A scene from "An Acquired Taste," one of more than 100 films to screen at the Wild & Scenic Film Festival, Jan. 12-16 in Nevada County.
Submitted photo |

OK, suburban kid, go out and get some meat. No, no, I don’t mean go to the supermarket. Chop off a chicken’s head. Shoot a wild bird, shoot a squirrel. Pluck and gut and cook animals to eat. You suburban parents, let your 13-year-old go off and shoot a wild boar and bring meals home to family.

In the film “An Acquired Taste,” this all happens across more than a year’s time, under caring supervision – caring about the kids and the animals and the nature-connected processes. Granted there’s some yuppie and school-ish feel to this documentary story but still genuine as it follows three young teens through impressive hands-on education.

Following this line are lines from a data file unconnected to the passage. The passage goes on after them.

formula, symmetry, system, functional, remark, result
nevskite (bismuth monoselenide), -, "uniaxially strained by +1.5% along [1-100], zero transverse strain", SevenNet-l3i5+D3(BJ) (machine-learned potential), -, E_strained − E_unstrained 1.285 meV per atom; axial stress under uniaxial loading (tensile positive) 0.923 GPa
Fe4Pd3Ni, I4/mmm, -0.8% biaxial strain in the (001) plane, SevenNet-l3i5 (machine-learned potential), -, E_strained − E_unstrained 1.206 meV per atom; mean in-plane normal stress in the tension-positive convention -1.879 GPa
cadmium zinc oxide CdZn7O8, P3m1, ε_biax = +1% in the (11-20) plane, r²SCAN, -, E_strained − E_unstrained 1.392 meV per atom; mean in-plane normal stress in the tension-positive convention 1.865 GPa
indium gallium selenide In5Ga3Se8, P3m1, "uniaxially strained by +2% along [11-20], zero transverse strain", r²SCAN+D3(BJ), -, E_strained − E_unstrained 2.497 meV per atom; axial stress under uniaxial loading (tensile positive) 1.486 GPa
Hf2S5Se3Zr2, Pm, under +4.5% shear between [100] and [010], PET-OMAD-S+D3(BJ) (machine-learned potential), -, E_strained − E_unstrained 6.735 meV per atom; shearing stress (τ) 2.272 GPa
zirconium titanium oxide Zr3TiO8, I-42m, ε_biax = -0.8% in the (001) plane, PET-MAD-S 1.6 (machine-learned potential), -, E_strained − E_unstrained 2.241 meV per atom; mean in-plane normal stress in the tension-positive convention -4.125 GPa
CaN6, Fddd, -3.6% biaxial strain in the (100) plane, GGA-PBEsol, -, E_strained − E_unstrained 9.474 meV per atom; mean in-plane normal stress in the tension-positive convention -3.155 GPa
SSeSn, P63mc, ε_biax = +3% in the (0001) plane, PET-OMat-S+D3(BJ) (machine-learned potential), -, E_strained − E_unstrained 16.25 meV per atom; mean in-plane normal stress in the tension-positive convention 3.242 GPa
Hg3S2Se, P63mc, +3% biaxial strain in the (0001) plane, LDA, -, E_strained − E_unstrained 11.91 meV per atom; mean in-plane normal stress in the tension-positive convention 2.475 GPa
Mn3N2 (manganese(II) nitride), I4/mmm, "ε_biax = +2% in the (001) plane, all other strains zero", PET-OMat-S (machine-learned potential), not the ground state, E_strained − E_unstrained 8.823 meV per atom; mean in-plane normal stress in the tension-positive convention 6.456 GPa
Cd5S3Te2, Imm2, "ε_biax = +1.5% in the (010) plane, all other strains zero", GGA-PBEsol, -, E_strained − E_unstrained 3.731 meV per atom; mean in-plane normal stress in the tension-positive convention 1.619 GPa
barium molybdenum tungsten oxide Ba6MoWO12, R-3, ε_biax = +1% in the (10-10) plane, r²SCAN, -, E_strained − E_unstrained 1.199 meV per atom; mean in-plane normal stress in the tension-positive convention 1.184 GPa
intermetallic MgTiFe4, F-43m, "uniaxially strained by +1% along [111], zero transverse strain", EAM (force field), -, E_strained − E_unstrained 1.142 meV per atom; axial stress under uniaxial loading (tensile positive) 2.568 GPa
Si5Ge6C, P3m1, +1.5% uniaxial strain along [0001], SOGGA, -, E_strained − E_unstrained 2.382 meV per atom; axial stress under uniaxial loading (tensile positive) 2.609 GPa
LaY3Ag2, P4/mmm, +3.6% uniaxial strain along [110], SevenNet-l3i5 (machine-learned potential), -, E_strained − E_unstrained 5.005 meV per atom; axial stress under uniaxial loading (tensile positive) 1.595 GPa
uranium rhenium oxide U3ReO12, Im-3m, "ε_biax = +2.25% in the (110) plane, all other strains zero", PET-OMat-S (machine-learned potential), -, E_strained − E_unstrained 16.42 meV per atom; mean in-plane normal stress in the tension-positive convention 6.366 GPa
potassium ruthenium oxide KRuO3, R-3, ε_biax = +3% in the (0001) plane, MACE-MPA-0 (machine-learned potential), -, E_strained − E_unstrained 18.34 meV per atom; mean in-plane normal stress in the tension-positive convention 6.302 GPa
intermetallic MgLa2Zn3, P4/mmm, under +4.5% shear between [110] and [001], SevenNet-0 (machine-learned potential), -, E_strained − E_unstrained 2.254 meV per atom; shearing stress (τ) 0.693 GPa
intermetallic Cr3Ni, Pm-3n, ε_biax = +1% in the (001) plane, MEAM (force field), -, E_strained − E_unstrained 3.648 meV per atom; mean in-plane normal stress in the tension-positive convention 4.707 GPa
As5Ga6P, C2, +1% [100] uniaxial strain, GFN1-xTB (tight binding), -, E_strained − E_unstrained 0.512 meV per atom; axial stress under uniaxial loading (tensile positive) 0.706 GPa
intermetallic SrCa2Cu9, R-3m, ε_biax = -1% in the (0001) plane, PET-OMat-S (machine-learned potential), -, E_strained − E_unstrained 1.048 meV per atom; mean in-plane normal stress in the tension-positive convention -1.009 GPa
V2WSi6, C222, -2% uniaxial strain along [001], MACE-MPA-0 (machine-learned potential), -, E_strained − E_unstrained 7.089 meV per atom; axial stress under uniaxial loading (tensile positive) -8.962 GPa
SnGe3Se2Te2, R3m, -1.5% uniaxial strain along [1-100], rev-vdW-DF2, -, E_strained − E_unstrained 1.224 meV per atom; axial stress under uniaxial loading (tensile positive) -0.963 GPa
intermetallic Ti3Co5Al4, Pmm2, ε_biax = +1.5% in the (010) plane, PET-OMat-S (machine-learned potential), -, E_strained − E_unstrained 4.337 meV per atom; mean in-plane normal stress in the tension-positive convention 3.397 GPa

Nick is the relatively matter-of-fact one. Alex has big anxieties to overcome. Ashlie is the most interesting one, all shy and unconfident yet somehow the most ready and able to travel this rite of passage.

The parents worry about accidents or psychic injury, or maybe their innocent child might get all into the dominance, the love of killing. The parents very clearly demonstrate loving relationships with their kids.

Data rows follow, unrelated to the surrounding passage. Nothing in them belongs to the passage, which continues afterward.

Computed values

orthorhombic SrFe2NAs [Cmcm, orthorhombic] by HSE06 → calculated band gap 0.00 eV
monoclinic In4Ga2AlAs7 [Cm, monoclinic], neutral V_Ga defect (site 1 of 2), 42-atom simulation cell, with respect to the elemental phases by HSE06 (remark: doubtful: it includes the strain energy of another functional's geometry) → defect formation energy 3.71 eV
tetragonal LiMnPt2Sn2 [P-4m2, tetragonal] by HSE12s → calculated band gap 0.00 eV
trigonal BaAuP [P-3m1, trigonal], neutral V_P defect, 54 atoms/cell by r2SCAN → mean outward shift of the defect site's first shell of neighbours 0.226 Å, largest shift of a host atom 0.226 Å
cubic RhZnSn(110) surface [F-43m, cubic], 4.3-Å-thick slab by HSE06 (remark: doubtful: it includes the strain energy of another functional's geometry) → surface energy 1.06 J/m2
tetragonal Pt5Ni4 [I4/mmm, tetragonal] by r2SCAN → energy of formation -0.09 eV/atom
monoclinic Sn5Te6 [C2/m, monoclinic], Sb_Sn defect (site 1 of 3), 1-in-15 replacement by rVV10 → substitution energy 0.25 eV
monoclinic InAl2As3 [Cc, monoclinic], Ti_Al defect (site 1 of 2), 1-in-12 replacement by HSE06 → calculated gap between filled and empty levels 1.801 eV, net spin moment of the cell 1 μB, largest spin moment on one atom 0.890 μB
monoclinic RhNiSi3Ge [Pm, monoclinic] by r2SCAN → density 6.072 g/cm³, mean distance to the nearest neighbour 2.374 Å, lattice constant a 6.795 Å, lattice constant b 3.943 Å, lattice constant c 6.874 Å, β of the conventional cell 109.0 °
half-Heusler ZrPdGe by MACE-MPA-0+D3(BJ) (machine-learned potential) → volume 18.9 Å³/atom
Cu3Au-type Pt3In, Mg_In defect, 1-in-8 replacement by MACE-MPA-0 (machine-learned potential) → substitution energy -0.76 eV
trigonal ordered Cs0.5Na2.5As [P3m1, trigonal] by HSE06 → median energy of the optical transitions 3.135 eV
tetragonal Sr2RuZnO6 [I4/m, tetragonal], neutral V_Zn defect, 40-atom simulation cell, with respect to the elemental phases by PBEsol → defect formation energy 3.69 eV
orthorhombic yttrium nickelate perovskite(001) surface, 5.1-Å-thick slab by r2SCAN+rVV10 → largest spin moment on one atom 0.835 μB
VMn5Ga4 [P4/mmm], (101) surface, 11.1 Å film by r2SCAN (remark: doubtful) → work function 4.08 eV
orthorhombic ordered Cd0.25Zn0.75Se0.5Te0.5 [Amm2, orthorhombic] by vdW-DF3-opt2 (remark: doubtful: it includes the strain energy of another functional's geometry) → energy of formation -0.48 eV/atom
Mg4La5Al [P4/mmm], (110) surface, 8.2 Å film by BEEF-vdW → density of states within about 0.2 eV of the Fermi level 1.066 states/eV per atom
orthorhombic Rb3TaS2Se2 [Fmm2, orthorhombic] by LDA → hole mass (harmonic mean over directions) 1.159 m_e
NbCoGe [Pnma], (010) surface, 3.7 Å film by PET-OMat-S (machine-learned potential) → surface energy 2.00 J/m2
monoclinic MgRuO4(001) surface [P2_1/c, monoclinic], 10.0-Å-thick slab by LDA → work function 5.73 eV
hexagonal WAl5 [P6_322, hexagonal], Zn_Al defect (site 1 of 3), 1-in-40 replacement by r2SCAN+SOC → density of states within about 0.4 eV of the Fermi level 0.174 states/eV per atom
HfW2C2 [R-3m], Si substituting for C, 1 in 14 by PBEsol → substitution energy 2.68 eV
monoclinic ordered W0.5Mo0.5S0.5Se1.5 [P2_1/m, monoclinic] by PET-OMat-S+D3(BJ) (machine-learned potential) → shear modulus (Hill average) 34.51 GPa, Young's modulus (Hill average) 85.47 GPa, Poisson's ratio (Hill average) 0.238
PrCd2 [P6/mmm], (11-20) surface, 10.2 Å film by PBEsol → surface energy 1.11 J/m2
orthorhombic TiWCoPt [Pmmm, orthorhombic] by r2SCAN → lattice constant a 3.664 Å, lattice constant b 3.862 Å, lattice constant c 3.954 Å
Rb2LiCoCl6 [P-3m1], (11-20) surface, 6.8 Å film by r2SCAN → surface energy 0.21 J/m2
tetragonal Sc5AuCu4(101) surface [P4/mmm, tetragonal], 12.7-Å-thick slab by r2SCAN+D3(BJ) → calculated band gap 0.00 eV
rhombohedral Ta2NbP3(10-10) surface [R32, rhombohedral], 9.9-Å-thick slab by r2SCAN → work function 4.11 eV
rhombohedral Ca2Pd3Zn [R-3m, rhombohedral], neutral V_Zn defect, 24-atom simulation cell, with respect to the elemental phases by SevenNet-l3i5 (machine-learned potential) → defect formation energy 1.54 eV
hexagonal SrCuSb [P6_3/mmc, hexagonal] by BLYP → density of states within about 0.4 eV of the Fermi level 0.146 states/eV per atom
Ag2AuVS4 [I-42m], (100) surface, 5.5 Å film by r2SCAN → ionization energy 6.06 eV
hexagonal HfZr2(10-10) surface [P6/mmm, hexagonal], 4.3-Å-thick slab by HSE06 (remark: doubtful: it includes the strain energy of another functional's geometry) → surface energy 2.07 J/m2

Should people be meat-eaters? “An Acquired Taste” doesn’t look at that issue particularly. Should we be more connected to where the meat comes from? It’s well worth the documentary time to walk this walk, not the least of which that this film has a character richness you don’t typically associate with documentaries. Bon Appétit.

‘The Islands and the Whales’

Do you know where the Faroe Islands are? Hint: They’re not the Farallon Islands, a couple dozen ocean miles from San Francisco.

A self-governing territory of Denmark, the Faroe Islands peak above the Atlantic Ocean closer to Iceland and Scotland, though hundreds of miles from them as well. The documentary “The Islands and the Whales” displays an isolated culture and beauty that suggests why tourism is a modest second-largest economic pillar of these land forms.

No surprise, the economic mainstay is fishing. Its most troubling visibility is its perennial roundup and killing of pilot whales. The film doesn’t particularly examine how significantly commercial whaling figures into its subsistence tradition, however it does document the Sea Shepherd’s active presence (A spinoff from Greenpeace, Sea Shepherd takes commerce in ocean mammals very seriously, aggressively jabbing at violators such as Japan and Norway.)

What makes “The Islands and the Whales” a richly layered experience of this windy, rainy, gray archipelago is the personal feel for the 50,000 people that call the Faroe Islands home. It’s about a culture that routinely eats whale meat and whale blubber (and wild birds), a culture that does so while acknowledging that this diet delivers threatening levels of mercury into their families’ body tissue. While pollution and modernity increasingly encroaches upon them, they still harken back to mythic Huldufolk that supposedly have retreated to the hills.

See the fresh topicality and a western flavor of exotic tone in “The Islands and the Whales.”